Booking the consultation is everything.  Some attorneys don’t like doing consultations, but the truth is, while the attorney is spending their time, it is also an opportunity to pitch their services. According to Law Technology Today, 64% of consumers said they’d choose a firm that offers free first-time consultations. Furthermore, Clio’s Legal Trends Report 2017 states that 67% of customers said they would choose a law firm if the law firm promptly answers the first call or email. Martindale’s presentation Best Practices for Winning More Clients says that 22% of consumers hire an attorney within the first week of submitting a lead.

Small practices and solo attorneys have a lot of work to do when it comes to increasing visibility amongst prospective clients. Yellow Pages, subway, taxi advertising and classified ads are no longer influential to modern consumers.  Referrals aren’t what they used to be, as few people want to discuss their upcoming bankruptcy, DUI or divorce problems with their friends and colleagues.  People find and select attorneys far differently than they once did.  The convenience of technology, reviews and ease of booking are key factors in making a purchase decision for today’s consumers.

For attorneys, this is good news: it means that using simple, cost-effective legaltech tools, it’s possible to increase leads and drive new business, without spending a lot of time on networking, asking for referrals and as the saying goes, chasing ambulances.  Solos and small firms may not have resources or time to dedicate to new business development, which is often costly, time consuming and difficult to book consultations—so today we must rely on the tools that consumers are using.

Legaltech tools should empower individual attorneys and small practices to book consultations. Consultations lead to closed deals and new revenue. Instead of waiting for the phone to ring, to receive emails, and have support staff book consultations, let legaltech do the work: the customer can book a consultation directly with the attorney. Since it has access to the attorney’s availability, the consumer simply selects the appointment at a mutually convenient time and date—with no calendar invites or dial-ins to send.
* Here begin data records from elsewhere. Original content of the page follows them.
Calculated properties

Task: estimate the DFT (r2SCAN) result for PuOF in P4/nmm.
Answer: V/N 15 Å³ per atom

Q: What does DFT (r2SCAN) give for the Ti-Ru-Rh-Al compound TiRuRhAl in F-43m?
A: The V/N is 14 Å³ per atom.

Task: estimate the hybrid DFT (HSE06) result for AuSi4Sb2 in C2/m.
Answer: DOS near E_F (about ±0.2 eV) 0.232 states/eV per atom

Q: What does DFT (r2SCAN) give for CaRhF6 (calcium rhodium fluoride) in R-3?
A: The maximum spin magnetic moment on a single atom is 0.743 μ_B.

Task: estimate the DFT-PBEsol result for KPtO6I in P312.
Answer: lowest zone-centre optic mode frequency (negative when imaginary) 103.8 cm⁻¹, ε_∞ (isotropic average) 4.252, long-wavelength refractive index n_∞ averaged over polarisation directions 2.062 and extraordinary minus ordinary refractive index -0.672

Q: What does r2SCAN+rVV10 give for Cu2CrSe4 (copper chromium selenide) in Fmm2?
A: The theoretical band-gap energy is 0.2 eV.

Task: estimate the r2SCAN+D3(BJ) result for C8H14O4 in P1 ((010)-plane biaxial strain: -1%).
Answer: V/N 8 Å³ per atom
Experiment gives unstrained C8H14O4 (P1) a volume of 8.53 Å³/atom (296 K, diffraction).

Task: estimate the DFT-PBEsol result for PbMgSSe in R-3m.
Answer: V/N 23 Å³ per atom

Task: estimate the vdW-DF2 result for HfW2S8 (hafnium tungsten sulfide) in P-3m1 (remark: doubtful).
Answer: harmonic mean of the directional hole effective masses 1.516 mₑ

Task: estimate the DFT-PBEsol result for In2Al4As5P in P3m1.
Answer: G_Hill 34.01 GPa, Hill Young's modulus E_H 87.49 GPa, elastic modulus C11 117.2 GPa, elastic modulus C12 48.42 GPa and elastic modulus C13 36.05 GPa

Task: estimate the hybrid DFT (HSE06) result for the Ta-Cd compound Ta2Cd in I4/mmm.
Answer: elastic modulus C44 114.8 GPa

Q: What does hybrid DFT (HSE06) give for Zn3Al3Si2TaO14 in P321?
A: The unit cell dimension a is 7.736 Å, the cell parameter along the c axis is 4.742 Å, the mass per unit volume is 4.988 g/cc and the average nearest-neighbour interatomic distance is 1.755 Å.

Task: estimate the vdW-DF-C09 result for the Lu-Ir-Al compound LuIrAl in P-62m.
Answer: V/N 18 Å³ per atom

Task: estimate the hybrid DFT (HSE06) result for the Ba-Pt-Au-Zn compound Ba4Pt2AuZn in P-6m2.
Answer: V/N 40 Å³ per atom

Task: estimate the PET-OMat-S (machine-learned potential) result for Li10SiP2Se12 in P42mc (-0.5% uniaxial strain along [100]).
Answer: V/N 23 Å³ per atom

Q: What does MACE-MPA-0 (machine-learned potential) give for the Zr-Ru-Zn compound Zr3RuZn2 in I4/mmm (ordered I4/mmm structure with 67% unlike-atom pairs)?
A: The formation energy from the elements is -0.4 eV/atom.

Task: estimate the DFT-PBEsol result for titanite-type CaGe2O5 in C2/c (+1.8% shear deformation between [100] and [010]).
Answer: average electron effective mass 0.34 mₑ

Task: estimate the hybrid DFT (HSE06) result for CdCu2I4 in I-42m.
Answer: V/N 34 Å³ per atom

Q: What does GFN1-xTB (tight binding) give for Al5As4Sb in I-4?
A: The V/N is 22 Å³ per atom.

Q: What does DFT-PBEsol give for MgIr2O6 (magnesium iridium oxide) in P-42_1m?
A: The DOS near E_F (about ±0.4 eV) is 0.588 states/eV per atom and the ΔE vs. P42/mnm order is 74.06 meV/atom.

Q: What does PET-MAD-S 1.6 (machine-learned potential) give for TiSn3S4Te4 in C2?
A: The formation energy from the elements is -0.5 eV/atom.

Q: What does DFT (r2SCAN) give for ordered AlSb0.5P0.5 in I-42d?
A: The V/N is 26 Å³ per atom.

Task: estimate the QSGW result for AlTaO4 (aluminum tantalum oxide) in Cmcm.
Answer: theoretical band-gap energy 7.0 eV

Q: What does DFT (r2SCAN) give for In4Al2Sb3As3 in P-4m2 (+2.4% equibiaxial strain in (001), other strain components zero)?
A: The median optical transition energy E_med is 3.408 eV, the E(ε) − E(0) is 12.29 meV/atom and the average in-plane normal stress (+ tensile, − compressive) is 2.627 GPa.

In spite of increased competition and myriad “a la carte” online services, there will always be a need for the one-on-one attorney and client relationship.  Instead of glorified phone-book style websites, attorneys should utilize today’s legal-industry technologies that connect them directly with clients. By embracing technology to do the dirty work—from generating leads, booking consultations and getting the foundation needed to turn them into a customer—attorneys may focus on the important part, getting justice for their clients.